Awesome post! I like that Mr. Hinson's girlfriend was named 'Death.' Inauspicious a little?

Wordweaverlynn

What a great post -- thank you.

Harry Benson was a con man who operated under the protection of the top detectives at Scotland Yard. The scandal resulted in the establishment of the CID.

haruspex

A remarkable list and a remarkable effort of linkage. Thank you. Do you know if the proportion of criminals to figures famous for other reasons is much different in Tussaud's today? This seems like a heck of a lot of murderers.

Miriam

Wordweaverlynn: Thanks!

Haruspex: It's been about a dozen years since I've been in the Chamber, but as I recall, the emphasis was much more "historical"--Victorian and Edwardian murderers like Dr. Crippen, the French Revolution folks, Guy Fawkes, gory representations of execution methods, etc.

Arnold

Franz Felix Stumm was a London baker who was convicted of forgery in 1882, having forged cheques in the name of another London baker, Urban Napoleon Stanger.

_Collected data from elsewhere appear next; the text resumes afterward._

orthorhombic MgNiSn3 in Cmmm, no. 65 by r²SCAN -> Fermi-level density of states 0.33 per eV per atom
monoclinic LiFe4CrO8 in C2/m, no. 12 by r2SCAN+U -> electron effective mass 2.40 m_0
triclinic C12H14Cl2N6O4 in P-1, no. 2 by r2SCAN+rVV10 -> d_NN(C–Cl) 1.80 Å
trigonal Cs2PbMnBr6 in P-3m1, no. 164 by r2SCAN+U+rVV10 -> Cs 5p electron count per atom (filled states) 6.0, centre of gravity of the occupied Cs 5p states with respect to the top of the valence band -7.22 eV, Pb 6s electron count per atom (filled states) 2.0, centre of gravity of the occupied Pb 6s states with respect to the top of the valence band -6.29 eV, Pb 6p electron count per atom (filled states) 1.5, Mn 3d electron count per atom (filled states) 5.2
monoclinic Cs3KTc2O8 in C2/m, no. 12 by r2SCAN shifted to the HSE06 gap -> RI (long-wavelength limit) 1.84, electronic part of the relative permittivity (ε_el) 3.40, n(589 nm) 1.59, long-wavelength birefringence 0.026, Δn(589 nm) 0.324, photon energy hν at the 1 per micron onset of direct absorption 1.65 eV
CoRhTiSe4 in Cm by HSE -> theoretical energy gap 0.62 eV
trigonal Mo2Te3Se in P3m1, no. 156 by r2SCAN+rVV10 -> Mo 4d electron count per atom (filled states) 5.4, centre of gravity of the occupied Mo 4d states with respect to the top of the valence band -2.58 eV, Te 5s electron count per atom (filled states) 1.8, centre of gravity of the occupied Te 5s states with respect to the top of the valence band -11.50 eV, Te 5p electron count per atom (filled states) 4.1, centre of gravity of the occupied Te 5p states with respect to the top of the valence band -3.29 eV
trigonal IrBr3 in P-31m, no. 162 by r2SCAN+rVV10 shifted to the HSE06 gap -> photon energy hν at the 1 per micron onset of direct absorption 3.00 eV, theoretical E_onset − E_g 0.24 eV, photon energy hν at the 10 per micron onset of direct absorption 3.19 eV, direct optical absorption coefficient α at λ = 589 nm 0.00 per μm, ideal PCE at 0.5 μm absorber thickness (direct transitions only) 4.3 %
rhombohedral AlSe in R-3m, no. 166 by r2SCAN+rVV10 shifted to the HSE06 gap -> refractive index for 589 nm light polarised normal to the c axis 2.67, refractive index for 589 nm light polarised parallel to the c-axis 2.58
monoclinic TlOsBr6 in C2/c, no. 15 by r2SCAN+rVV10 -> electron effective mass at 4° from the c axis 1.9 m_0, b-axis electron effective mass 3.0 m_0, m_n* at 4° to the bc-plane normal 17 m_0
monoclinic CsYI4 in C2/c, no. 15 by r2SCAN+rVV10 -> mean Bader charge on cesium atoms 0.85 e, mean Bader charge on yttrium atoms 1.98 e, mean Bader charge on iodine atoms -0.71 e
monoclinic NaBaBO3 in C2/m, no. 12 by r²SCAN -> 11 component of the elastic stiffness tensor in Voigt notation 163 GPa, 12 component of the elastic stiffness tensor in Voigt notation 53.9 GPa, 13 component of the elastic stiffness tensor in Voigt notation 36.1 GPa, 22 component of the elastic stiffness tensor in Voigt notation 167 GPa, 23 component of the elastic stiffness tensor in Voigt notation 32.0 GPa, 33 component of the elastic stiffness tensor in Voigt notation 103 GPa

* ScI3 (scandium iodide) in R-3, two-dimensional structure, number of layers: 3: r²SCAN+D3(BJ) cleavage energy 0.21 J/m²
* Hf4InC2Sb in P-6m2, (11-20) slab, 6.7 Å thick: r²SCAN+SOC N(E) within ~0.2 eV of E_F 0.504 states/eV per atom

Calculations on MgZr11Si8 (space group P4/m, No. 83) with optB88-vdW yield a N(E) within ~0.4 eV of EF of 0.615 states/eV per atom.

Simulation summary

When MoNbZr2C4 (space group C2/m) is calculated with PBE, the mean atomic volume is 12 A^3/atom.
We ran PET-OMat-S (machine-learned potential) on neutral antisite phosphorus on the boron sublattice in B4SbP3 (space group P-43m) (32-atom cell, from the pure elements) and found that its ΔEf is 2.2 eV.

## PbGe2SSe2 [Imm2]
LDA results
atomic volume: 22.6 Å^3/atom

Computed values

compound	symmetry	case	theory	volume [Å3/atom]
CdHg2ZnTe4	No. 160	-	PBEsol	32.7
Si5CGe4	I-4m2	at 3 GPa	HSE12s	18.2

Simulation summary

Within r2SCAN, of the electrons alone, at long wavelengths, Rb2UZrO6 [P4mm] is found to have a refractive index of 2.178 and a birefringence of 0.046. Within the Bethe-Salpeter equation (on r2SCAN's bands), MgSnO3 (magnesium metastannate) [R3c, No. 161] is found to have a binding energy of the lowest singlet exciton by the Bethe-Salpeter equation of 0.327 eV, a height of the first bright exciton above the lowest singlet of 0.000 meV and a total oscillator strength of the first bright exciton of 0.50 per nm³. Rb2K2I [P4/mmm, No. 123] was studied in r2SCAN+rVV10, where its volume equals 68 Å³ per atom. Within r2SCAN+rVV10, from the Fermi surface, TiW2NiB3 [C2/m] is found to have a mean plasma frequency of 3.19 eV. Within r²SCAN, SrAgCd [Imm2, No. 44] is found to have a magnetic moment of 0.0 μB per atom. BiI2Br [C2/m, No. 12] was studied in r2SCAN+D4, where its magnetic moment equals 0.0 μB per atom. CsBiCdCl6 [P312, No. 149] was studied in HSE06, where its theoretical least direct gap equals 5.11 eV. Al2SeS2 [I4_1md, No. 109] was studied in HSE06+D3, where its formation energy equals -1.1 eV per atom.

GaAl7P8 (P-42m, #111), neutral Al-site vacancy (site 3 of 4), 64-atom cell, from the pure elements by HSE06 -> formation energy E_f 5.70 eV
Fe2Bi3SbF16 (Cm, #8) by r2SCAN -> maximum atom-resolved spin moment 3.548 μB, mixing enthalpy with respect to C2/m FeBi2F8 and C2/m FeSb2F8 9.241 meV per atom
dittmarite-type KH2MnPO5, (100) surface, 5.7 Å film by LDA+U (remark: not the ground state) -> EA 2.16 eV
YScTe (P4/nmm, #129) by BLYP -> density of states N(E) averaged over approximately E_F ± 0.2 eV 0.955 states/eV per atom
Co2ZnGe (P4/mmm, #123), (110) surface, 10.0 Å film by r2SCAN -> surface energy per unit area 1.41 J m-2
Ru3Co2Ni2 (Cm, #8), (010) surface, 6.4 Å film by PBEsol -> density of states N(E) averaged over approximately E_F ± 0.2 eV 1.562 states/eV per atom, near-E_F spin polarization -11.69 %, maximum atom-resolved spin moment 1.619 μB
ScZrCoSi2 (C2/m), (010) surface, 7.7 Å film by r2SCAN -> calculated energy gap 0.00 eV
KNaNb2O6 (Pm, #6), N replacing O (site 1 of 6), 1 in 24 by LC-ωPBE -> calculated largest gap near E_F 7.701 eV, calculated electronic gap between occupied and empty levels 7.701 eV, net spin magnetization integrated over the cell 1 μB, maximum atom-resolved spin moment 0.566 μB
Cd2Mg5ZnTe8 (Amm2, #38) by SCAN (remark: doubtful: it includes the strain energy of another functional's geometry) -> mixing enthalpy with respect to Pmm2 CdZn3Te4 and Pmm2 CdMg3Te4 5.726 meV per atom
InAl3As2Sb2 (R3m, #160), (11-20) surface, 8.5 Å film by HSE06 -> surface energy per unit area 0.58 J m-2
La4N2O (R-3m, #166), (11-20) surface, 5.4 Å film by r2SCAN -> surface energy per unit area 0.92 J m-2
Al4PAsSb2 (R3m, #160), Zn replacing Al (next to 1 As and 3 P), 1 in 16 by r2SCAN -> substitution energy 0.78 eV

The interest of the case lay in the fact that Stanger had mysteriously disappeared, never to be seen again, and Stumm was strongly suspected (though never convicted) of having murdered him (possibly aided and abetted by Mrs Stanger, who was later convicted of perjury in connection with the forgeries). The case was popularly known as the 'St Luke's Mystery Case'.

Arnold

Sorry, forgot to add the link to the Stumm case (from the indispensable Old Bailey Online).

Arnold

William Wheatley and James Wright were two burglars who had the misfortune to get caught by a policeman just after they had broken into a house in Islington. In the ensuing fracas Wright drew his revolver and shot the policeman in the thigh. They were charged with 'feloniously wounding with intent to murder' and convicted in 1884. Wright got life, Wheatley got twenty years.